Because of that variability of the data model, users end up pursuing one of two approaches to capture and manage their conservation datasets. The first and most prevalent option is to employ technologies that are completely generic (e.g. spreadsheets or simple databases). These systems meet immediate needs fairly well. However, their resulting datasets are completely nonstandard and therefore unavailable for aggregation with similar datasets. In this case, the needs of the data producers may be met, but data consumers are frustrated (see Mismatched Incentives).

Where aggregation of large datasets and/or specialized functionality is required, users pursue the other option: procuring the development of custom systems. Custom systems of course are developed at considerable cost and, because they are hard-bound to a static data model, these systems are suitable only for a single application or, at best, a similar class of applications. How unfortunate that our investments in conservation data management systems must be repeated for each new dataset. We can ill-afford to enrich the functionality (e.g. usability, mapping, reporting, feeds, import/export, wizards) or performance of any given system because this investment is specific to users of only a specific dataset. It is as if each dissertation, because of its unique content, required the development of a new word processor.

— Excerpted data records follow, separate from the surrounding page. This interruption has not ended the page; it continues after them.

Calculated properties

## YPtCu4 (F-43m), neutral Pt vacancy, 24-atom cell
PBE+rVV10L results
density of electronic states g(E) within roughly 0.4 eV on either side of the Fermi level: 0.465 states/eV per atom

## Ta2CaPbO6 (I-42m, tetragonal), N_{O} (2-fold site), 16.7% N
DFT-PBEsol results
density of electronic states g(E) within roughly 0.4 eV on either side of the Fermi level: 0.237 states/eV per atom

## WGe (P213, cubic)
DFT-r2SCAN results
density of electronic states g(E) within roughly 0.4 eV on either side of the Fermi level: 0.561 states/eV per atom

## NiPtGe2(1 0 0) slab (Pmn21, orthorhombic), 7.1 Å film
DFT (LDA) results
density of electronic states g(E) within roughly 0.4 eV on either side of the Fermi level: 0.488 states/eV per atom

## SnKO3 (P4mm, tetragonal), Pb_{Sn}, 25% Pb
DFT-PBEsol results
remark: doubtful
density of electronic states g(E) within roughly 0.4 eV on either side of the Fermi level: 0.738 states/eV per atom

## MnB2 (P6/mmm), neutral C interstitial, 24-atom cell
DFT-r2SCAN results
remark: not the ground state
density of electronic states g(E) within roughly 0.4 eV on either side of the Fermi level: 0.371 states/eV per atom
spin polarization near the Fermi level: 7.92 %
total spin magnetic moment of the cell: 16.07 μB
max. atomic spin moment ms: 2.359 μB

## B2NAs (Cm, monoclinic)
DFT-PBEsol results
density of electronic states g(E) within roughly 0.4 eV on either side of the Fermi level: 0.051 states/eV per atom

## beta-Pd3Mg
DFT-PBE results
density of electronic states g(E) within roughly 0.4 eV on either side of the Fermi level: 0.843 states/eV per atom

## B20 NiSi (P213, cubic), Bi_{Si}, 12.5% Bi
LAK results
density of electronic states g(E) within roughly 0.4 eV on either side of the Fermi level: 0.382 states/eV per atom

## Ga2Al2Eu (I4/mmm, tetragonal)
DFT-PBEsol results
density of electronic states g(E) within roughly 0.4 eV on either side of the Fermi level: 0.734 states/eV per atom
spin polarization near the Fermi level: 49.88 %
max. atomic spin moment ms: 6.719 μB

## CuBaP (P63/mmc, hexagonal), neutral H_{i}, 24-atom cell
DFT (LDA) results
density of electronic states g(E) within roughly 0.4 eV on either side of the Fermi level: 0.241 states/eV per atom

## SnSi3Ge2C2 (Cm)
DFT-PBE results
density of electronic states g(E) within roughly 0.4 eV on either side of the Fermi level: 0.142 states/eV per atom

## antifluorite SnMg2, neutral Vac_{Mg}, 24-atom cell
SCAN results
density of electronic states g(E) within roughly 0.4 eV on either side of the Fermi level: 0.235 states/eV per atom

## NbMoS4 (P-6m2, hexagonal), neutral Vac_{S} (next to 3 Nb), 24-atom cell
GFN1-xTB (tight binding) results
density of electronic states g(E) within roughly 0.4 eV on either side of the Fermi level: 0.437 states/eV per atom

## SiC (Pm, monoclinic), N_{C} (site 2 of 6), 1 in 12
DFT-PBE results
density of electronic states g(E) within roughly 0.4 eV on either side of the Fermi level: 0.037 states/eV per atom

## AlTi3O6 (R3, rhombohedral)
DFT-PBEsol results
density of electronic states g(E) within roughly 0.4 eV on either side of the Fermi level: 0.561 states/eV per atom
alloy formation enthalpy from the R-3c parent compounds Al2O3 and Ti2O3: 75.08 meV per atom

## ZrN (P63/mmc, hexagonal), P_{N}, 25% P
DFT-PBE results
density of electronic states g(E) within roughly 0.4 eV on either side of the Fermi level: 0.434 states/eV per atom

## SnSi3Ge3C (Cm, monoclinic)
GFN1-xTB (tight binding) results
density of electronic states g(E) within roughly 0.4 eV on either side of the Fermi level: 0.161 states/eV per atom

## InAl3 (I4/mmm, tetragonal), Ge_{In}, 1 in 9
DFT-PBEsol results
remark: doubtful
density of electronic states g(E) within roughly 0.4 eV on either side of the Fermi level: 0.388 states/eV per atom

## Ge2SiC (Cm)
SCAN results
density of electronic states g(E) within roughly 0.4 eV on either side of the Fermi level: 0.060 states/eV per atom

## Mo2Ta3C5 (C2/m, monoclinic)
DFT (LDA) results
density of electronic states g(E) within roughly 0.4 eV on either side of the Fermi level: 0.383 states/eV per atom

## Ge3Si2C (P3m1, trigonal), Ga_{Si} (next to 4 Ge), 1 in 8
DFT-r2SCAN results
density of electronic states g(E) within roughly 0.4 eV on either side of the Fermi level: 0.124 states/eV per atom

## Cu2Al3 (P-1)
DFT-PBEsol results
density of electronic states g(E) within roughly 0.4 eV on either side of the Fermi level: 0.321 states/eV per atom

## Ti3Hf (P4/mmm, tetragonal)
DFT-r2SCAN results
density of electronic states g(E) within roughly 0.4 eV on either side of the Fermi level: 1.547 states/eV per atom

Neither the completely generic nor the custom approach supports our need for leveraged investment into rich data entry/management applications at the conservation activity level nor aggregation and analysis tools operating on standardized datasets.

Labels: ,


At 2:03 PM, Blogger frank said...

Hey Kristin. I couldn't agree more. We need minimum data models for the core conservation entities, including conservation projects, protected areas, and species and ecosystem occurrences. How do we get there?